Here's some additional insight from a review page at JazzSpot
I feel that Sonny Stitt is currently the most underrated saxophonist of his generation. He is currently being penalized for not having recorded extensively for Blue Note or Verve, because we all know what a great job those labels are doing with dead artists. He also suffers from not having blown his own horn (autobiographically) during his life. How could he know that just weeks after subbing for the late Art Pepper at the Kool festival that he'd be joining him in the heavenly Bebop sax section?

However, his peers respected his ability (just check out how many name musicians played with him in the '50s and '60s). He also has a list of near misses that might surprise you. For instance, he was nominated for two Grammy awards (back when that really meant something) and there was no media darling like Wynton Marsalis to tell people what to think.

He also missed getting into the Down Beat hall of fame posthumously in 1982 because he had the misfortune to die in the same year (albeit weeks later) as Art Pepper. He actually subbed for Pepper just weeks prior to his own death.

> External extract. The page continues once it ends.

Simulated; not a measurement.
{"formula": "LiNiF4", "space_group": "C2/m", "property": "relaxed structure and formation energy", "method": {"name": "r²SCAN+U (U = 2.4 eV on Ni)", "program": "dft", "known_error": "On oxides and halides with a U in our tests, it missed measured formation enthalpies by 0.03 eV per atom and volumes by 1% on average. Its competing phases and elements may have used any of our builds. Put on one zero, their energies agreed within 0.13 meV per atom in nine of ten, but about one magnetic run in fifty ended in another state."}, "notes": ["A learned potential took the relaxation's first steps, and DFT finished it. No distortion of lower symmetry was looked for, except any that an order of spins or orbitals brings, so the crystal may be unstable against one.", "The hull is built from a list of measured and predicted phases of these elements, in the same method. Most of those were relaxed by a learned potential and then loosely by DFT, which in a few left the potential's cell as it was.", "The energies of the metals with a U, and of O₂, F₂ and Cl₂, each have a shift that is fitted to measured formation enthalpies.", "In our tests on fluorides of Cr and Co, the method favoured the metal's higher valence by about 0.2 eV per metal atom, which bears on the energy above the hull.", "A label such as F1 counts that element's sites, in the structure's order.", "The formation energy is relative to bcc Li, Ni's fitted energy and F₂'s fitted energy.", "Its gap is called direct or indirect in the zone of the magnetic cell, which is twice as large as the crystal's primitive cell and folds its bands.", "In our tests on five chlorides and bromides, the gap in r²SCAN with a U was up to 1.5 eV too narrow. We have tested no fluoride, whose gap may be several eV too narrow.", "r²SCAN+U can choose the wrong magnetic order, or give one to a crystal that really has none."], "caution": "Some of these results are doubtful; see the notes after them.", "values": {"formation_energy_eV_per_atom": -2.337, "energy_above_hull_meV_per_atom": 8, "band_gap_eV": 1.52, "gap_is_direct": false, "least_direct_gap_eV": 1.66, "density_g_per_cm3": 3.89, "volume_Å3_per_atom": 10.08, "magnetic_order": "antiferromagnetic", "kind_of_order_is_decided_in_this_method": true, "net_moment_μB_per_formula_unit": 0.0, "dimensions_of_bonding": 3, "is_polar": false, "nearest_neighbours_Å": {"Ni–F": 1.78, "Li–F": 1.97}, "neighbours": {"Li": "6 F (4 at 1.97 and 2 at 2.06 Å) [LiF₆ octahedron, angles 82 to 98°]", "Ni": "6 F (2 at 1.78, 2 at 1.84 and 2 at 2.04 Å) [NiF₆ octahedron, uneven bonds, angles 80 to 100°]", "F1": "1 Ni at 1.78 Å and 2 Li at 1.97 Å", "F2": "2 Ni at 1.84 and 2.04 Å and 1 Li at 2.06 Å"}, "shortest_distances_of_other_pairs_Å": {"Li–Li": 2.98, "Ni–Ni": 2.98, "Li–Ni": 3.41}, "lowest_mixture_of_other_formulas": [{"formula": "Li2NiF6", "space_group": "P321", "share_of_atoms": 0.75, "formation_energy_eV_per_atom": -2.357, "structure_is_by_analogy": true}, {"formula": "NiF2", "space_group": "P4_2/mnm", "share_of_atoms": 0.25, "formation_energy_eV_per_atom": -2.309, "structure_is_from": "the Materials Project"}], "energy_above_that_mixture_meV_per_atom": 8}, "structure": {"cell": {"a": 6.612, "b": 6.144, "c": 2.981, "beta": 92.84}, "sites": [["Li", "2a", 0, 0, 0], ["Ni", "2d", 0, 0.5, 0.5], ["F", "4h", 0, 0.2098, 0.5], ["F", "4i", 0.3124, 0, 0.0219]], "relaxed_in": "r²SCAN+U (U = 2.4 eV on Ni)", "before_relaxation": {"source": "a calculated one, made by putting other elements into a structure from the Materials Project or the Crystallography Open Database and relaxing it with the learned potential PET-OMat", "space_group": "C2/m", "cell": {"a": 6.728, "b": 6.266, "c": 3.005, "beta": 92.64}, "sites": [["Li", "2a", 0, 0, 0], ["Ni", "2d", 0, 0.5, 0.5], ["F", "4h", 0, 0.2105, 0.5], ["F", "4i", 0.3132, 0, 0.0177]]}}, "notes_on_the_results": {"notes": ["Through its 6 F, Li shares edges with 2 Li, and corners with 8 Ni. Through its 6 F, Ni shares edges with 2 Ni, and corners with 8 Li.", "Another structure of this formula, one built by analogy with a form of LiCoF₄, in space group P2_1/c, lies 3 meV per atom below the crystal, which counts as a tie, and has nearly the same volume.", "Occupations of the d shells' natural orbitals, out of 1 for each spin, with U = 2.4 eV on Ni: Ni, majority 1.00 × 3, 0.99, 0.48 and minority 1.00 × 3, 0.31, 0.18.", "The electrons with a U may settle in several states, and this is the lowest that a search found in this cell."]}, "run_times": {"relaxation_and_ground_state": ["r²SCAN+U single point, 17 runs: from 5 s (12 atoms, 80 k-points, spin-polarised, light settings) to 14 s (12 atoms, 45 k-points, spin-polarised, light settings) on 4 vCPUs, summing to 2.5 min.", "r²SCAN+U search for the lowest filling of the orbitals, 3 runs (spin-polarised, light settings): from 7 s (12 atoms, 3×3×3 k-mesh) to 25 s (6 atoms, 36 k-points) on 4 vCPUs (Intel Xeon), summing to 49 s.", "r²SCAN+U relaxation (6 atoms, 144 k-points, spin-polarised, 9 steps): 23 s on 4 vCPUs (Intel Xeon).", "r²SCAN+U relaxation, 3 runs (spin-polarised): from 16 s (6 atoms, 576 k-points, 2 steps) to 30 s (12 atoms, 7×7×7 k-mesh, 5 steps) on 16 vCPUs (Intel Xeon), summing to 62 s.", "r²SCAN+U single point with band energies, 3 runs (12 atoms, 7×7×7 k-mesh, spin-polarised): from 7 s (bands at 22 k-points) to 16 s (bands at 141 k-points) on 16 vCPUs, summing to 32 s.", "Together these used 40 vCPU-minutes."]}}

Charlie Parker has had many admirers and his influence can be detected in numerous styles, but few have been as avid a disciple as Sonny Sitt. There was almost note-for-note imitation in several early Stitt solos, and the closeness remained until Stitt began de-emphasizing the alto in favor of the tenor, on which he artfully combined the influences of Parker and Lester Young. Stitt gradually developed his own sound and style, though he was never far from Parker on any alto solo. A wonderful blues and ballad player whose approach influenced John Coltrane, Stitt could rip through an up-tempo bebop stanza, then turn around and play a shivering, captivating ballad.